SARAJEVO, Nov 3 (Reuters) - Bosnia's war crimes researchers presented on Tuesday an 'atlas of war crimes' from the country's 1992-95 war, saying it should help people learn about facts and better understand the past.

The atlas, available on www.idc.org.ba, contains maps that use Google Earth technology, allowing readers to find sites of mass executions and mass graves across Bosnia, along with the names of the victims, as well as available court documentation.

It was launched on the day when Bosnian Serb ex-leader Radovan Karadzic, accused of being the mastermind of the war, appeared before the Hague war crimes tribunal, temporarily giving up the boycott of his trial.

"The Bosnian war crimes atlas is a comprehensive depository of facts about war events," said Mirsad Tokaca, the director of the Research and Documentation Centre (RDC), a Sarajevo-based organisation that created the digital atlas.

"It is needed to help us face the past, a process which until now has been under the monopoly of various elites for their own purposes," Tokaca told a news conference, saying the atlas has provided only bare facts, without interpretation.

The atlas has identified 50,000 geographic sites where war atrocities took place, accompanied with photos and video-clips of the events.

"We do not suggest to anyone what they should think. We offer the facts about events -- what we call a geography of the crimes," Tokaca said.

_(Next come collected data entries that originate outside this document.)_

Computed values

formula & symmetry & case & theory & remark & result \\
\hline
spinel TiCrCuS$_{4}$ & No. 74 & - & DFT (r2SCAN) & - & density of states within about 0.4 eV of the Fermi level 0.155 states/eV per atom; spin polarisation near the Fermi level 20.61 %; largest spin moment on one atom 2.976 μB \\
LiB4Ge & Pmmm & neutral B vacancy (site 2 of 2), 24-atom cell & DFT (PBE) & - & density of states within about 0.4 eV of the Fermi level 0.219 states/eV per atom \\
hexagonal AuLi$_{2}$P & No. 194 & Mg$_{\mathrm{Au}}$, 12.5% Mg & DFT (r2SCAN) & - & density of states within about 0.4 eV of the Fermi level 0.101 states/eV per atom \\
trigonal SnGa$_{4}$Ba & No. 156 & - & DFT (r2SCAN) & - & density of states within about 0.4 eV of the Fermi level 0.414 states/eV per atom \\
trigonal AlCuNi & No. 156 & neutral Al$_{\mathrm{Ni}}$, 27-atom cell & DFT (PBEsol) & doubtful: the average over energy may be far from the value at the Fermi level itself, and can even change the other way & density of states within about 0.4 eV of the Fermi level 0.529 states/eV per atom \\
AuCuInSn & P3m1 & - & DFT (PBEsol) & - & density of states within about 0.4 eV of the Fermi level 0.341 states/eV per atom \\
rhombohedral ThB$_{2}$C & No. 166 & N$_{\mathrm{B}}$, 1 in 12 & DFT (PBEsol) & - & density of states within about 0.4 eV of the Fermi level 0.305 states/eV per atom \\
tetragonal Cu$_{2}$BaAs$_{2}$ & No. 139 & Sb$_{\mathrm{As}}$, 1 in 10 & DFT (PBEsol) & - & density of states within about 0.4 eV of the Fermi level 0.421 states/eV per atom \\
RuNi6Al7 & P4/mmm & Fe substituting for Ni (site 1 of 3), 8.33% Fe & DFT (PBE) & - & density of states within about 0.4 eV of the Fermi level 0.478 states/eV per atom; spin polarisation near the Fermi level 1.08 %; net spin moment of the cell 1.079 μB; largest spin moment on one atom 0.930 μB \\
Ta3NbC4 & Cmmm & Mo substituting for Ta (site 2 of 2), 1 in 12 & DFT (PBEsol) & - & density of states within about 0.4 eV of the Fermi level 0.333 states/eV per atom \\
erlichmanite (OsS$_{2}$) & - & - & DFT (PBE) & doubtful: the average over energy may be far from the value at the Fermi level itself, and can even change the other way & density of states within about 0.4 eV of the Fermi level 0.045 states/eV per atom \\
tetragonal Ni$_{3}$Co$_{3}$Fe$_{2}$ & No. 115 & - & revPBE & - & density of states within about 0.4 eV of the Fermi level 0.852 states/eV per atom; spin polarisation near the Fermi level -57.73 %; largest spin moment on one atom 2.797 μB \\
Ti3Co3GeSi2 & P31m & - & DFT (PBEsol) & - & density of states within about 0.4 eV of the Fermi level 0.730 states/eV per atom \\
tetragonal LaC2 & I4/mmm & neutral O interstitial, 24-atom cell & DFT (r2SCAN) & - & density of states within about 0.4 eV of the Fermi level 0.257 states/eV per atom \\
trigonal Ge$_{2}$SiC & No. 156 & - & DFT (PBEsol) & - & density of states within about 0.4 eV of the Fermi level 0.178 states/eV per atom \\
tetragonal Al$_{2}$RhRu & No. 123 & - & DFT (PBEsol) & - & density of states within about 0.4 eV of the Fermi level 0.401 states/eV per atom; shear modulus (Hill average) 120.5 GPa; Young's modulus (Hill average) 304.9 GPa; elastic constant C11 364.0 GPa; elastic constant C12 144.8 GPa; elastic constant C13 140.3 GPa \\
trigonal Al$_{3}$Pt$_{2}$ & No. 164 & Ga$_{\mathrm{Al}}$ (11-fold site), 1 in 18 & PW91 & - & density of states within about 0.4 eV of the Fermi level 0.192 states/eV per atom \\
trigonal CeY$_{2}$H$_{9}$ & No. 164 & - & DFT (PBEsol) & doubtful & density of states within about 0.4 eV of the Fermi level 0.406 states/eV per atom; spin polarisation near the Fermi level 70.54 % \\
tetragonal Ni$_{2}$CoFe$_{3}$ & No. 123 & Zn$_{\mathrm{Ni}}$, 12.5% Zn & DFT (PBEsol) & - & density of states within about 0.4 eV of the Fermi level 1.043 states/eV per atom; spin polarisation near the Fermi level -22.66 %; net spin moment of the cell 38.58 μB; largest spin moment on one atom 2.503 μB \\
TaWS4 & Cm & neutral S vacancy (site 1 of 4), 36-atom cell & optB88-vdW & - & density of states within about 0.4 eV of the Fermi level 0.432 states/eV per atom \\
trigonal Sn$_{2}$NbS$_{6}$ & No. 164 & P$_{\mathrm{S}}$ (site 3 of 3), 1 in 24 & PBE+D3(BJ) & - & density of states within about 0.4 eV of the Fermi level 0.214 states/eV per atom \\
rhombohedral AlInB$_{2}$P$_{4}$ & No. 160 & neutral v$_{\mathrm{P}}$ (next to 1 Al and 3 B), 32-atom cell & DFT (r2SCAN) & - & density of states within about 0.4 eV of the Fermi level 0.126 states/eV per atom \\
tetragonal Nb$_{2}$TaTiC$_{4}$ & No. 99 & neutral v$_{\mathrm{Ti}}$, 32-atom cell & r²SCAN+rVV10+SOC & - & density of states within about 0.4 eV of the Fermi level 0.268 states/eV per atom \\
orthorhombic InMgBa$_{2}$Ge$_{2}$ & No. 25 & Cd$_{\mathrm{Mg}}$, 1 in 4 & DFT (r2SCAN) & - & density of states within about 0.4 eV of the Fermi level 0.412 states/eV per atom \\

BLOW TO NUMBER MANIPULATION

The atlas can be used as an interactive tool for students, media, researchers, prosecutors and anyone keen to learn about the Bosnian war. Its creation is an open-ended process and will be complemented with more facts as they are found, Tokaca said.

"With this atlas, we are striking a deadly blow to those who are playing with numbers," said Tokaca, who had been criticised for a project in 2005 that put the number of people killed in the war at about 100,000 -- only a half of the previous figure.

At the time, Bosnian Muslim politicians and academics complained that the figure was too low even though the Muslims still accounted for most of the victims.

"We have not ignored anyone's ethnic or religious affiliation but we have ignored the divisions along ethnic or religious lines," Tokaca said.

Karadzic, who had boycotted his trial since it began last week and demanded more time to prepare his defence, has denied 11 charges against him, including genocide for the Srebrenica massacre of 8,000 Muslim men and boys.